We use the CMS to store a lot of documents, many of which also have PDF or other attachments. We don’t wish to extract text from our PDFs, since we have equivalent HTML content already and don’t need to duplicate this.
I’d posted previously on the old forums about this:
At the time of that post, we were importing lots of content using our own importer tool - as such, when we were transferring PDFs and other documents, we had the ability to add the ‘hippo:text’ property as recommended, so that the Tika text extraction didn’t take place. This did exactly what we were looking for.
Since my last post, the CMS is now in use and users are now manually importing their own PDF attachments. As such, we’re investigating how best to replicate this behaviour and prevent Tika performing this text extraction when people upload PDFs manually through the CMS.
I had a go at using the event bus, writing a daemon module to watch for all events and then set both the ‘hippo:skipindex’ mixin and to set ‘hippo:text’ to an empty string (in a similar fashion to how our importer had been working). However, it seems none of the events happen early enough in the workflow to prevent the extraction happening - by watching the node in the console, I can see the ‘hippo:text’ property become populated during the Tika text extraction (with a size greater than 0kB).
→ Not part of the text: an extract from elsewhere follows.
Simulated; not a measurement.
{"material": "amorphous Ga₃₅Sn₃₃Zn₃₂ oxide", "nominal_atomic_percent": {"Ga": 13.97, "O": 60.08, "Sn": 13.17, "Zn": 12.77}, "how_its_cells_were_made": "The learned potential PET-MAD-S 1.6 cooled 6 melts of about 100 atoms (starting temperature 3300 to 3700 K) at 73 to 240 K/ps, with its pressure corrected to DFT's, to 45% of their starting temperature, and then to 300 K in a few ps. VASP, in r²SCAN+rVV10 without spin, then relaxed each glass's atoms and volume at 0 K. Springs kept the hot anions from pairing. So fast a quench leaves more disorder than a real glass has, and the composition may really crystallise or unmix.", "cells": 6, "density": {"method": "The volume that VASP's r²SCAN+rVV10 gave after the learned potential's quench.", "known_error": "It was 4% from the measured density (root mean square) in 45 oxide glasses and dense films.", "g_per_cm3": 5.9}, "thermal_conductivity": {"method": "Calculated by the harmonic theory of Allen and Feldman, in r²SCAN+rVV10 without spin, by our plane-wave PAW DFT code. That relaxed each cell's atoms again at its volume, to 0.003 eV/Å, and found its force constants by perturbation theory, at 500 eV and Γ. They were interpolated to 4×4×4 wavevectors, with the long-ranged forces of the Born charges. A mode's diffusivity sums its couplings to the others by the heat flux, and we gave that sum's delta function a Gaussian's standard deviation of 1 to 1.1 meV, which is four spacings of the lower half of the modes. The modes have Bose–Einstein statistics, and the structure is frozen at every temperature. Anharmonicity, the long free paths of sound waves, any electrons' heat and a film's interfaces are left out.", "known_error": "It usually reads low, and it failed its check on films. For about 55 bulk oxide glasses at room temperature, it gave a median 0.8 of the measured value, and 0.65 to 1.1 for eight in ten. About a quarter of those were measured as diffusivities, which we multiplied by our own heat capacities. For 19 oxide and nitride films the median was 0.8 too, but that range was 0.5 to 1.6, and it predicted the changes between one laboratory's films no better than assuming none. In–Zn and In–Ga–Zn oxides read 0.45 to 0.75, and no oxide of Hf or Zr could be checked. Other temperatures are nearly unchecked, and the cold values can be much lower still, as Si₃N₄'s was at 100 K.", "numerical_tests": "In tests on three to fourteen oxide cells each, other k-points, a higher cutoff or HSE06 moved the value at 300 K by under 2%. Twice the atoms moved Al₂O₃'s by 2%, and SiO₂'s by −1 ± 8%. VASP's force constants, with our own sum, agreed within 3% in two cells.", "at_300_k_w_per_m_k": 0.808, "its_standard_error_over_the_cells": 0.01, "by_cell_at_300_k_w_per_m_k": {"1": 0.8, "2": 0.836, "3": 0.828, "4": 0.823, "5": 0.797, "6": 0.766}, "thermal_diffusivity_at_300_k_mm2_per_s": 0.312, "by_temperature_w_per_m_k": {"100 K": 0.446, "150 K": 0.592, "200 K": 0.692, "250 K": 0.76, "300 K": 0.808, "400 K": 0.867, "500 K": 0.9, "600 K": 0.919}}, "minimum_thermal_conductivity": {"method": "Cahill and Pohl's formula, for comparison, with the speeds of sound from Voigt's averages of VASP's r²SCAN+rVV10 elastic constants. For those a learned potential proposed how the ions follow a strain.", "known_error": "For about 75 oxides and nitrides, the value at 300 K was a median 1.0 times the measured one, and 0.7 to 1.6 for eight in ten. Such cells' Young's moduli average about a fifth under the measured ones, so the speeds are probably a tenth low.", "longitudinal_and_transverse_speeds_km_per_s": [5.19, 2.7], "at_300_k_w_per_m_k": 0.98, "at_high_temperature_w_per_m_k": 1.1}, "thermodynamics": {"method": "Our harmonic sums over the same r²SCAN+rVV10 modes of our DFT code, at constant volume.", "known_error": "They weren't checked against measurements. They leave out anharmonicity, expansion, the glass transition and the configurational entropy.", "heat_capacity_j_per_g_k": {"100 K": 0.191, "150 K": 0.28, "200 K": 0.349, "250 K": 0.401, "300 K": 0.439, "400 K": 0.488, "500 K": 0.515, "600 K": 0.532}, "vibrational_entropy_at_300_k_j_per_k_and_mole_of_atoms": 20.6, "zero_point_energy_mev_per_atom": 66.6}, "vibrations": {"method": "Our sums over the same harmonic r²SCAN+rVV10 modes and Allen–Feldman diffusivities of our DFT code, with the cells pooled. A participation ratio is 1 where all atoms share a mode's energy equally.", "known_error": "They weren't checked against measurements. In four cells of various glasses, VASP's wavenumbers agreed within about 5 cm⁻¹ (root mean square). So small a cell describes the lowest band poorly, and overstates a localised mode's participation ratio.", "columns": ["per cent of the modes", "their mean diffusivity in mm²/s", "per cent of the conductivity at 300 K", "their mean participation ratio at Γ", "per cent of the infrared intensity at Γ, by the Born charges of every cell"], "by_wavenumber_per_cm": {"0 to 50": [1.5, 0.892, 5.6, 0.11, 0.2], "50 to 100": [8.0, 0.468, 15.5, 0.28, 1.1], "100 to 150": [11.2, 0.406, 18.6, 0.32, 1.9], "150 to 200": [9.9, 0.376, 14.7, 0.39, 3.8], "200 to 250": [9.0, 0.332, 11.4, 0.4, 6.2], "250 to 300": [8.3, 0.264, 8.0, 0.4, 6.7], "300 to 350": [6.7, 0.213, 4.9, 0.35, 8.2], "350 to 400": [5.0, 0.184, 3.0, 0.25, 10.1], "400 to 450": [5.2, 0.207, 3.3, 0.22, 11.1], "450 to 500": [6.0, 0.231, 3.9, 0.24, 12.9], "500 to 550": [6.0, 0.238, 3.6, 0.25, 11.1], "550 to 600": [5.6, 0.225, 2.9, 0.23, 8.3], "600 to 650": [5.1, 0.183, 1.9, 0.2, 6.5], "650 to 700": [4.9, 0.171, 1.6, 0.17, 5.8], "700 to 750": [4.1, 0.13, 0.9, 0.12, 3.6], "750 to 800": [2.6, 0.062, 0.2, 0.06, 2.0], "800 to 850": [0.9, 0.027, 0.0, 0.03, 0.6], "850 to 900": [0.1, 0.001, 0.0, 0.02, 0.0]}}, "dielectric_response": {"method": "Perturbation theory in r²SCAN+rVV10 by our DFT code, on a shifted 2×2×2 mesh, with the ions' part from the harmonic modes at Γ. One soft mode can dominate that part in a cell, so these are medians over every cell.", "known_error": "These weren't themselves checked against measurements. In 356 oxide cells both constants were a median 2% above those of a method in VASP, whose static constant erred by about 25% against measured oxides. That one was 1.6 to 1.8 times too high for five of nine films with much La or Zr, and only 0.4 to 0.6 of the four highest measured constants, those of Nb₂O₅, SrTa₂O₆, LaLuO₃ and a bismuth borate.", "electronic_dielectric_constant": 4.0, "static_dielectric_constant": 13.8, "mean_born_charges_e": {"Ga": 2.97, "O": -2.03, "Sn": 3.95, "Zn": 2.19}}, "notes_on_the_results": {"remarks": ["1 of the 6 melts showed Bragg peaks at first, and ended amorphous only when cooled again, faster."]}, "run_times": ["r²SCAN+rVV10 relaxation, perturbation theory with a field and Allen–Feldman sums in our DFT code, 6 runs (98 to 103 atoms): 541 to 710 s each on 16 vCPUs (AMD EPYC)."]}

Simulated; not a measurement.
{"formula": "Ca3CuIn3Si2", "space_group": "P-62m", "property": "optical response and colour of a metal", "method": {"name": "r²SCAN", "program": "dft", "known_error": "In our tests on 21 metals, its reflectance near 633 nm missed the measured one by 4 percentage points in the median, but by 19 to 28 in copper, TiN and AuAl₂, and in an earlier test by 38 in VN."}, "notes": ["The spectrum is that of independent particles, without local fields or spin–orbit coupling. The free electrons' damping isn't calculated, but taken as 0.1 eV. The transitions between bands are smeared by 0.1 eV, and their lifetimes, which would smooth peaks and dips, are left out.", "A reflectance is a flat surface's at normal incidence, and the colour is that of its mirror reflection in daylight. They and ε are means over polarisations. The film is free-standing and has that mean ε, and the sunlight is AM1.5G. The sphere is far smaller than the wavelength, and a value for a range is a mean over photon energy. The dip is the lowest clear local minimum from 390 to 750 nm, and its place is only rough.", "The lowest plasmon is taken as the first energy at which ε₁ rises through zero with an ε₂ under 2, or under 5 if that zero is sharp. The strongest peak of energy loss can lie far higher. Over 8 eV ε₁ often grazes zero, so the plasmon can be many eV wide, and another zero could have counted. Its energy hasn't been tested against measurement."], "values": {"unscreened_plasma_energy_of_free_electrons_eV": 3.03, "least_unscreened_plasma_energy_over_polarisations_eV": 2.93, "polarisation_of_plasmon_and_onset": "none, as they are those of the mean ε", "lowest_plasmon_eV": 12.86, "interband_onset_eV": null, "reflectance_percent": {"450 nm": 55, "550 nm": 62, "633 nm": 58, "650 nm": 56}, "permittivity_at_633_nm": {"ε1": 6.8, "ε2": 30}, "dip_in_reflectance": {"wavelength_nm": 400, "reflectance_percent": 52}, "interband_ε2": {"0.5 eV": 9.0, "0.75 eV": 9.6, "1 eV": 28, "1.25 eV": 39, "1.5 eV": 33, "2 eV": 31, "3 eV": 14, "5 eV": 5.0}, "colour_CIELAB": {"L*": 82, "a*": -3, "b*": 5, "C*": 6}, "sunlight_absorbed_by_an_opaque_piece_percent": 43, "daylight_through_a_10_nm_film_percent": 16, "width_of_hyperbolic_range_eV": 0.0, "absorption_of_a_small_sphere_in_water_um2_per_um3": {"400 to 700 nm": 14, "700 to 1350 nm": 3.8}, "mean_interband_ε2_from_800_to_2500_nm": 25}, "structure": {"cell": {"a": 7.273, "c": 4.406}, "sites": [["Ca", "3f", 0.4159, 0, 0], ["Cu", "1a", 0, 0, 0], ["In", "3g", 0.7538, 0, 0.5], ["Si", "2d", "1/3", "2/3", 0.5]], "relaxed_in": "r²SCAN", "starting_structure": "a guess, made by putting other elements into a known structure and scaling its cell"}, "ground_state": {"method": "r²SCAN", "program": "dft", "energy_above_hull_meV_per_atom": 94, "magnetic_order": "none"}, "notes_on_the_results": {"notes": ["The free electrons' plasma energy is 3.03 eV (2.9 across c and 3.2 along c). The mean ε₁ first rises through zero at 0.51 eV, but with an ε₂ of 15 that is too damped to count as a plasmon. The lowest zero that is sharp, or has little loss, is the plasmon at 12.86 eV.", "Up to 8 eV, the mean ε₂ of the transitions between bands has local peaks of 42 at 1.2 eV and 32 at 2.0 eV. It is already over 1 at 0.3 eV, the lowest energy that is looked at, so no onset is given. A clear window, in which it stays under 1 just above the plasmon, is looked for only where the plasmon lies under 5 eV.", "At 633 nm, by axis, ε is 11 + 31i across c and −1.2 + 27i along c. Depending on the polarisation, it reflects 57% across c and 59% along c, a contrast of 2 points.", "The absorption of a small sphere of it in water has no strong, clear peak between 0.5 and 5 eV, but rises to 115 μm² per μm³ by 5 eV. The sphere's plasmon needs ε₁ near −3.5 and a small ε₂.", "From 2.81 eV to 4.43 eV, ε₁ is negative for one polarisation and positive for another, and that is the widest of several such stretches. But to count as hyperbolic it has to be larger in size than ε₂ in both, and no such range is 0.05 eV wide. Within that stretch it comes nearest at 3.32 eV, where ε is −9.9 + 14i across c and 5.1 + 7.4i along c."]}, "run_times": {"this_property": ["r²SCAN single point with independent-particle optics (9 atoms, 360 k-points, 122 bands, k·p interpolation between the k-points): 84 s on 4 vCPUs (AMD EPYC)."]}}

Whenever one of the workflow events triggers afterwards, I can then see this property being set to the empty string as I’ve specified in the module (back to 0kB), and the mixin applied.
I’ve read https://www.onehippo.org/library/deployment/configuring/repository-assets-performance-tuning.html again, and it seems as if there’s perhaps no way to control this ‘hippo:text’ property if you’re uploading through the CMS.
Could you confirm if there’s a way to set this ‘hippo:text’ property through the event bus (or otherwise) before the Tika text extraction has a chance to begin?
Woonsan previously brought up the Tika configuration file but stated that setting ‘hippo:text’ was the easiest option since we were previously using our own importer. Given that we’re now using the CMS for PDF upload, is it a better time to evaluate overriding the Tika configuration? Would you be able to provide any guidance for this, or point me towards any documentation?